As a reminder, this is what a tag subscription is currently:
- Each user can have up to 5 tag subscriptions.
- A single tag subscription represents multiple searches.
- A single tag subscription can have at most 20 searches.
- If you have a gold account, you can view all the posts for a single tag subscription, or across all tag subcriptions.
- These searches involve asynchronous searches that return the X most recent posts for that tag query, where X is inversely proportional to the number of searches in the subscription. This means that the more searches a tag subscription has, the fewer posts will be returned.
- These asynchronous searches refresh (in general) once a day at a random time.
In contrast, this is what a saved search is currently:
- A single saved search represents a single tag query.
- Platinum users can have at most 1,000 saved searches. Everyone else can have at most 250 saved searches.
- A saved search can belong to a category, which is just a free form string you can choose.
- If you have a gold account, you can view all posts for a single category, or across all saved searches.
- Saved searches are updated asynchronously, on demand.
- Each saved search will return the most recent 1,000 posts matching that tag query.
I want to make whatever changes are necessary to make sure saved searches reach feature parity with tag subscriptions so there are no issues with migrating people over.
Why am I doing this? The UI for tag subscriptions is not intuitive. You have to go into your user settings and manually enter in tags, on separate lines, and to maximize the utility you have to learn special meta tags. The way they are architected also means they are updated irregularly, and as tag subscriptions become more popular with more users the problem will only worsen.
A saved search, in contrast, is something that is accessible from any post search listing. Most of the processing is handled off-site so it should be much simpler to scale out.
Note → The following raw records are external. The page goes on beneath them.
Task: estimate the PBEsol result for ordered Al₂Si₀.₅Ge₁.₅O₇ (R3̄m).
Answer: bulk modulus 232 GPa

Q: What does vdW-DF3-opt2 give for NaF (I4/mmm)?
A: The lowest optical phonon at the zone centre (negative if imaginary) is 99.07 cm⁻¹.

Task: estimate the HSE06 result for Ca₄PAsI₂ (P2/m) (remark: doubtful).
Answer: electron effective mass 0.43 m_e

Task: estimate the PBEsol result for NaAgGa₂S₄ (I4̄).
Answer: elastic constant C33 55.46 GPa, elastic constant C44 22.66 GPa, Poisson's ratio (Hill average) 0.368, longitudinal speed of sound in a polycrystal 4.492 km/s, transverse speed of sound in a polycrystal 2.051 km/s and elastic Debye temperature 246.1 K

Q: What does rVV10 give for SrPb2O2Br2 (C2/m) (remark: doubtful)?
A: The hole mass (harmonic mean over directions) is 1.730 m_e.

Q: What does PET-OMAD-S (machine-learned potential) give for Al6AsP2Sb3 (C2/m)?
A: The formation energy is -0.1 eV/atom.

Q: What does LDA give for L12 CrPd₃ (Pm3̄m) (-1% uniaxial strain along [001])?
A: The density of states within about 0.4 eV of the Fermi level is 1.215 states/eV per atom and the largest spin moment on one atom is 2.853 μB.

Task: estimate the PBEsol result for LiVF6 (C2/m) (+2.4% uniaxial strain along [001], other dimensions held).
Answer: static dielectric constant 9

Task: estimate the HSE06+D3 result for HgB₂C₈N₈ (P3̄m1) (+1.5% biaxial strain in the (0001) plane).
Answer: lowest optical phonon at the zone centre (negative if imaginary) 50.80 cm⁻¹

Task: estimate the HSE06 result for Sn₆Se₂Te₃S (C2) (remark: doubtful: the cell isn't fully relaxed).
Answer: energy of mixing from Sn3SeTe2 and Sn3SeS2 in the Immm structure 3.542 meV/atom

Task: estimate the HSE06 result for GaAl₂N₂As (I4̄m2).
Answer: calculated band gap 0.0 eV

Task: estimate the HSE06 result for ordered Hg₀.₇₅Cd₀.₂₅S₀.₅Se₀.₅ (Cmm2).
Answer: calculated band gap 0.5 eV

Q: What does r²SCAN+D3(BJ) give for TaW5 (Cmmm)?
A: The volume is 16 Å³/atom.

Task: estimate the HISS result for PtCoO2 (R-3m).
Answer: volume 10 Å³/atom

Task: estimate the RPA@r²SCAN result for NbAu2 (P6/mmm).
Answer: formation energy -0.2 eV/atom

Task: estimate the HSE12 result for Na₂PdPtP₂S₈ (Fmmm).
Answer: calculated band gap 2.5 eV

Q: What does r2SCAN give for stannite-type Cu₂HgGeS₄?
A: The density is 5.515 g/cm³, the mean distance to the nearest neighbour is 2.304 Å, the lattice constant a is 5.507 Å, the lattice constant c is 10.49 Å and the mean distance from the Hg site to its 4 nearest neighbours is 2.567 Å.
In the lab, it shows a density of 5.5339 g/cm³ (tetragonal, low-temperature modification, X-ray density) and a = 5.48, c = 10.532 Å (powder X-ray diffraction).

Task: estimate the revTPSS result for TiAu₅ (P6̄2m) (remark: doubtful: the average over energy may be far from the value at the Fermi level itself, and can even change the other way).
Answer: density of states within about 0.2 eV of the Fermi level 0.638 states/eV per atom

Q: What does SevenNet-0 (machine-learned potential) give for NiAuIn (Imma) (remark: doubtful: it relaxed to a cell whose proportions differ from the given one's by over 8%)?
A: The bulk modulus is 100 GPa.

Task: estimate the AM05 result for Mn4Co4BiSb3 (P-43m).
Answer: density of states within about 0.4 eV of the Fermi level 0.693 states/eV per atom, spin polarisation near the Fermi level 66.19 % and largest spin moment on one atom 3.164 μB

Q: What does PET-OMAD-S (machine-learned potential) give for GaAlSe₃ (Cc)?
A: The volume is 25 Å³/atom.

Q: What does r2SCAN give for AgZn₂AlSe₂S₂ (Fmm2)?
A: The electron effective mass is 0.18 m_e.

Q: What does PBEsol give for Mg₃Sn₃Zn₂O₈ (P4mm)?
A: The electron effective mass is 0.34 m_e.

Q: What does PBEsol give for BaCa₂PSb (P4mm)?
A: The formation energy is -1.0 eV/atom.

Q: What does PBEsol give for Cd3Zn2STe4 (Imm2) (remark: doubtful)?
A: The static dielectric constant is 12.

Task: estimate the LDA result for Fe₂PdPt (I4̄m2) (remark: doubtful: it includes the strain energy of another functional's geometry).
Answer: energy of mixing from FePt and FePd in the I41/amd structure -10.64 meV/atom

Task: estimate the r2SCAN result for BaCdIn₃ (I4mm).
Answer: calculated band gap 0.0 eV

Task: estimate the Tersoff (force field) result for ordered Ge₀.₆₂₅Si₀.₃₇₅ (Pm) (+3.6% biaxial strain in the (001) plane, other dimensions held) (remark: without LO-TO splitting).
Answer: highest zone-center phonon 411 cm-1

Q: What does SevenNet-0 (machine-learned potential) give for ordered PbSe₀.₈Te₀.₂ (C2/m) (+0.75% uniaxial strain along [001])?
A: The volume is 31 Å³/atom.

Task: estimate the PBEsol result for α-TeO2 (P41212).
Answer: mean electronic relative permittivity 6.026, long-wavelength refractive index (mean over directions) 2.455 and birefringence (extraordinary less ordinary index) 0.167
Experiment gives it an electronic permittivity of 5.38 (alpha, tetragonal paratellurite, single crystal, along c, 300 K, FT-IR reflectance), a refractive index of 2.41 (paratellurite, single crystal) and a size of the birefringence of 0.16 (paratellurite, single crystal, at 589 nm).

Task: estimate the r2SCAN result for Hf₃SiO₈ (P4̄3m).
Answer: static dielectric constant 18

Task: estimate the r²SCAN+rVV10 result for ordered PtSe₁.₅Te₀.₅ (P3m1) (at 1 GPa).
Answer: volume 21 Å³/atom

The way it is architected also means much less redundant work is being done.
The major difference in terms of usability is that you will have to open a saved search to trigger an update, after which the posts will get updated within a few minutes. If your general usage pattern is to check your tag subscription every day then the end result won't change much. I am thinking of ways to preempt updates. If this is a major concern I can investigate it further.
The migration plan is to simply offeer a link to convert your tag subscription into equivalent saved searches. At some point tag subscriptions will stop updating. I have no intent on deleting existing subscriptions but you will not be able to create new ones.
If there are any questions or concerns I'd like to hear your opinions.